Over four pages Nicholas worries that deep reading is now an effort after years of being able to get a quick information fix via the world wide web and points to concerns that the type of technology we are now using is changing the way we read and think. That surfing the net is turning us into information browsers rather than critical thinkers.
I don't believe that the human brain and individual neurological response to telecommunications technology has changed all that much over the last thirty years or so.
What is more likely to be affecting those expressing a disinclination to read lengthy books etc., is the effects of aging on brain and stamina.
We are all getting that much older! Quite a few of us will probably show evidence of dementia before our bodies give out.
The young are of course acting just as we all did - using what's at hand to try and carve a difference to mark independence and group indentity.
What the Internet and Google does demonstrate however is that we now like to share how gullible or stupid we all are with the whole wide world.
In days past urban myths travelled by word of mouth or turned up as page fillers in the side bars of newspapers such as The Mirror and The Daily Telegraph or magazines like Post.
Now they are found all over the Web dressed up as new and news. They flood our email inboxes at the slightest provocation.
What is worse, just as many people as before uncritically accept this so-called information as fact.
Myths which after all these years are no more sophisticated than that old chestnut about a spider in the beehive hairdo or the tale of seeing Kentucky Fried take delivery of something for their commercial kitchen that wasn't chicken.

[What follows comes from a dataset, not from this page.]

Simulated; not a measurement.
{"formula": "SrTm2O4", "space_group": "Pnma", "property": "refractive index and optical absorption", "method": {"name": "r²SCAN by independent particles, moved to HSE06's gap, without excitons, local fields, phonons or spin–orbit coupling", "program": "our DFT code"}, "notes": ["The 4f electrons of Tm are held in the core, so every transition from or to them is missing, and the real crystal can absorb light below these onsets.", "The remaining notes are on the crystal's structure and ground state.", "Tm is calculated as trivalent, with its 4f electrons held in the core, so their moment and levels are left out. Its PAW file is pslibrary's, regenerated with an added f projector that was set by agreement with VASP.", "Tm's empty 4f level may really lie below the conduction band, and narrow the gap.", "The gap in r²SCAN is usually too narrow, unless a real 4f level lies inside it."], "values": {"refractive_index_at_long_wavelengths": 1.9, "electronic_permittivity": 3.6, "refractive_index_at_589_nm": 1.93, "refractive_index_at_589_nm_by_polarisation": {"along a": 1.91, "along b": 1.94, "along c": 1.93}, "birefringence_at_long_wavelengths": 0.033, "birefringence_at_589_nm": 0.035, "abbe_number": 48, "onset_of_direct_absorption_at_1_per_μm_eV": 6.1, "onset_above_band_gap_eV": 0.72, "onset_of_direct_absorption_at_10_per_μm_eV": 6.53, "direct_absorption_at_589_nm_per_μm": 0, "efficiency_of_an_ideal_solar_cell_0.5_μm_thick_by_direct_absorption_percent": 0.0}, "structure": {"cell": {"a": 9.966, "b": 3.344, "c": 11.744}, "sites": [["Sr", "4c", 0.2467, 0.25, 0.1504], ["Tm", "4c", 0.0745, 0.25, 0.388], ["Tm", "4c", 0.0781, 0.25, 0.8907], ["O", "4c", 0.0747, 0.25, 0.5764], ["O", "4c", 0.2898, 0.25, 0.8296], ["O", "4c", 0.3773, 0.25, 0.5201], ["O", "4c", 0.4827, 0.25, 0.2834]], "relaxed_in": "r²SCAN", "starting_structure": "a measured one from the Crystallography Open Database"}, "ground_state": {"method": "r²SCAN", "program": "our DFT code", "energy_above_hull_meV_per_atom": 0, "magnetic_order_without_4f_moments": "none"}, "notes_on_the_results": {"notes": ["Every transition is moved up by 1.01 eV, which makes the least direct gap 5.39 eV, as in HSE06. That is also its band gap.", "The transition across r²SCAN's least direct gap, at Γ, is forbidden or nearly so: its Kane energy 2|p|²/m is under 0.01 eV. The first transition at that point whose mean Kane energy is 1 eV or more lies 0.77 eV higher.", "Direct absorption that is under 1 per μm, but can still matter in a thick piece, begins at the least direct gap of 5.39 eV.", "Some polarisation reaches 1 per μm at 5.95 eV, and at 6.15 eV all of them do, a spread of 0.21 eV. By axis, it is first reached at 6.15 eV along a, 6.13 eV along b and 5.95 eV along c.", "Up to 12 eV, the mean ε₂, smoothed by 0.1 eV, has a peak of 4.8 at 9.4 eV.", "The onsets share the error of HSE06's gap. In our tests on crystals other than halides to which it gave 4 to 6 eV, HSE06 missed 14 measured band gaps by 0.4 eV on average, nearly always too narrow, and 28 edges of absorption by as much, either way."], "on_the_method": {"known_error": "We have no test with 4f electrons held in the core, and in our tests on 54 other crystals with direct gaps over 1.2 eV, it missed the refractive index measured below the gap by 3% on average."}}, "run_times": {"this_property": ["Our DFT code, HSE06 single point with band energies (28 atoms, 12 k-points, bands at 4 k-points): 2.7 min on 16 vCPUs (AMD EPYC).", "Our DFT code, r²SCAN single point with independent-particle optics, 2 runs (28 atoms, 60 k-points): 43 s (1 k-point for the optics, 109 empty bands) and 12 min (144 empty bands, k·p interpolation between the k-points) on 4 vCPUs (AMD EPYC).", "Together these used 94 vCPU-minutes."]}}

So we currently have web pages or emails telling us that:
Britain is trying a modern version of sending convicts to the colonies and we need to beware
A previously convicted terrorist was one of those who flew a plane into the Twin Towers
The common word for human waste came from a cargo direction to ship high in transport
The word news is made up of the first letters of points of the compass
NASA's climate change data was affected by the Y2k bug
Neither the technology nor Google is making us stupid. We are what we are and what we are creates most of what is the Internet.
Therefore we are quite safe from Google's Machiavellian dream of a world run by Artificial Intelligence.com.
And, no the Waltzing Matilda swagman wasn't Spanish.